Instability of regular planar black holes in four dimensions arising from an infinite sum of curvature corrections
Antonio De Felice, Shinji Tsujikawa
TL;DR
This work investigates four-dimensional planar black holes constructed from an infinite tower of curvature corrections regularized by a conformal rescaling, yielding a shift-symmetric Horndeski effective action. By analyzing linear perturbations around these backgrounds with φ'(r)=1/r, the authors show that odd-parity modes incur ghost and Laplacian instabilities near r=0, while even-parity perturbations exhibit an infinitely strong coupling due to vanishing kinetic terms. The results hold for concrete models (Model 1 and Model 2) and, more generally, for any infinite sum, indicating that regular planar BHs in this framework are not physically viable despite background regularity.

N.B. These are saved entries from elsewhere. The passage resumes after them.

HSE06-D3(BJ)//r2SCAN+rVV10 predicts that the reaction Br* + H* → HBr(g) (recombinative desorption) at neighbouring atoms of two dimers in one row (Si-Br and Si-H) on otherwise H-terminated Si(001)-(2×1) (2.36 nm² supercell) (remark: r2SCAN+rVV10 missed its lab check on barriers) has an activation barrier of 3.01 eV, a reverse barrier (from the adsorbed products) of 0.09 eV and an overall barrier (largest rise from any state to a later one, desorption included) of 3.27 eV.
optB88-vdW//r2SCAN+rVV10 gives the reaction [C5H7O2]* + Ru(EtCp)2 → EtCp* + [C5H7O2]Ru(EtCp)* (Ru(EtCp)2 = bis(ethylcyclopentadienyl)ruthenium) at a full inhibitor layer of acetylacetone (enol) (bound by Hacac + OH* → C5H7O2* + H2O; 3.1 per nm²) on a-Ta2O5 slab with 4.7 surface OH per nm² (surface cell area 1.27 nm²) (remark: not checked against measurements; a higher saddle may lie on the way; crowded by its periodic images; from a constrained structure, not a true saddle; one patch of a glass that a learned potential made; the constraint may raise the top; the slab has a lower form) an activation barrier (from the adsorbed state) of 4.32 eV.
HSE06-D3(BJ)//r2SCAN+rVV10 predicts that the etch step CH3F(g) → CH3 (on 1 O) + F (on 1 Al) (CH3F breaking its C-F bond) on bare (0001) surface of α-Al2O3 (1.37 nm² supercell) (remark: not checked against measurements) has an activation barrier (from the adsorbed state) of 1.34 eV, a transition-state energy (relative to the separated reactants) of 0.35 eV and a reverse barrier of 2.23 eV.
HSE06-D3(BJ)//r2SCAN+rVV10 gives the etch step (*N)Si(OH)3 + HF(g) → *NH + SiF(OH)3(g) (HF breaking the last Si-N back bond; once the site has reacted with 2 H2O) on β-Si3N4(0001) with 6.0 NH2 and 6.0 NH per nm² (1.50 nm² cell) (remark: r2SCAN+rVV10 missed its lab check on barriers; a higher saddle may lie on the way; a lower path may exist) an activation barrier (from the adsorbed state) of 1.40 eV, a transition-state energy (relative to the separated reactants) of 0.56 eV and a reverse barrier (from the adsorbed products) of 2.26 eV.
RPBE//r2SCAN+rVV10 gives the reaction phenol → OPh* + H* (by O-H scission) on bare Ru(0001) (1.01 nm² cell) (remark: r2SCAN+rVV10 missed its lab check on barriers) an activation barrier (from the adsorbed state) of 0.40 eV and a transition-state energy (relative to the separated reactants) of -0.06 eV.
RPBE//r2SCAN+rVV10 gives the reaction SnH3* → SnH* + H2(g) (elimination from an adsorbed fragment; the group's H leaves with one of its own H atoms) at two bonded surface atoms (Ge-SnH3 and Ge-H) on otherwise H-covered Ge(110) (1.36 nm² cell) (remark: not checked against measurements; a higher saddle may lie on the way; the surface rearranged as it relaxed) an activation barrier of 1.36 eV and a reverse barrier (from the adsorbed products) of 1.19 eV.
optB88-vdW//r2SCAN+rVV10 gives the reaction C5H13O3Si* + H* → C5H14O3Si at a full inhibitor layer of trimethoxy(propyl)silane (bound by Si(nPr)(OMe)3 + H* → SiC5H13O2* + CH4O; 2.5 per nm²) on a-HfO2 slab with 6.7 surface OH per nm² (surface cell area 1.19 nm²) (remark: r2SCAN+rVV10 missed its lab check on layers' densities and losses; a higher saddle may lie on the way; one patch of a glass that a learned potential made) an activation barrier of 1.10 eV.
ωB97M-V//r2SCAN+rVV10 gives the reaction O-BCl2* + H2O + H2O → O-BCl(OH)* + HCl + H2O (co-reactant's ligand exchange; following O-H* + BCl3 → O-BCl2* + HCl; the grafted B is bonded to one O of the surface) on α-cristobalite SiO2(101) with 4.9 single silanols per nm² (1.63 nm² cell) (remark: r2SCAN+rVV10 missed its lab check on barriers) an activation barrier (from the adsorbed state) of 0.33 eV, a transition-state energy (relative to the separated reactants) of -1.26 eV, a reverse barrier (from the adsorbed products) of 0.12 eV and an overall barrier (largest rise from any state to a later one, desorption included) of 1.08 eV.
RPBE//r2SCAN+rVV10 predicts that the reaction SiH4(g) + Cl* → SiH3* + HCl(g) (exchange with a surface group; the two bonds swap partners) at a surface Ge atom next to Ge on Si(001)-2x1:Cl (2.36 nm² supercell) (remark: not checked against measurements; other bonds change too) has an activation barrier (from the adsorbed state) of 2.24 eV, a transition-state energy (relative to the separated reactants) of 2.33 eV and a reverse barrier (from the adsorbed products) of 1.11 eV.
rev-vdW-DF2//r2SCAN+rVV10 gives the reaction [C5H7O2]* + Ru(C6H6)(chd) → [C5H7O2]Ru(C6H6)* + chd (Ru(C6H6)(chd) = (benzene)(1,3-cyclohexadiene)ruthenium) at a full inhibitor layer of acetylacetone (enol) (bound by Hacac → C5H7O2* + ½ H2; 3.4 per nm²), less one molecule per cell, on bare TiN(100) surface (surface cell area 1.78 nm²) (remark: not checked against measurements; a higher saddle may lie on the way; from a constrained structure, not a true saddle; its electronic state is in doubt) an activation barrier (from the adsorbed state) of 3.22 eV.
optB88-vdW//r2SCAN+rVV10 predicts that the reaction [C4H9O3P]H* + MoCl5 → [C4H9O3P]MoCl4* + HCl at a full inhibitor layer of butylphosphonic acid (bound by BuPO3H2 → PC4H10O3* + ½ H2; 5.9 per nm²), less one molecule per cell, on clean (110) surface of molybdenum (surface cell area 1.54 nm²) (remark: not checked against measurements; from a constrained structure, not a true saddle; the adsorbed precursor is ionized, so this holds only at about one per cell; the reference layer relaxed to a lower form) has an activation barrier (from the adsorbed state) of 2.79 eV.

The findings emphasize that regularity at r=0 does not guarantee stability and highlight fundamental constraints on regularized 4D gravity theories with higher-curvature corrections. This has implications for the viability of nonsingular planar BHs and motivates further stability analyses of related spherically symmetric solutions in similar theories.
Abstract
In four-dimensional scalar-tensor theories derived via dimensional regularization with a conformal rescaling of the metric, we study the stability of planar black holes (BHs) whose horizons are described by two-dimensional compact Einstein spaces with vanishing curvature. By taking an infinite sum of Lovelock curvature invariants, it is possible to construct BH solutions whose metric components remain nonsingular at $r=0$, with a scalar-field derivative given by $φ'(r)=1/r$, where $r$ is the radial coordinate. We show that such BH solutions suffer from a strong coupling problem, where the kinetic term of the even-parity scalar-field perturbation associated with the timelike coordinate vanishes everywhere. Moreover, we find that these BHs are subject to both ghost and Laplacian instabilities for odd-parity perturbations near $r=0$. Consequently, the presence of these pathological features rules out regular planar BHs with the scalar-field profile $φ'(r)=1/r$ as physically viable and stable configurations.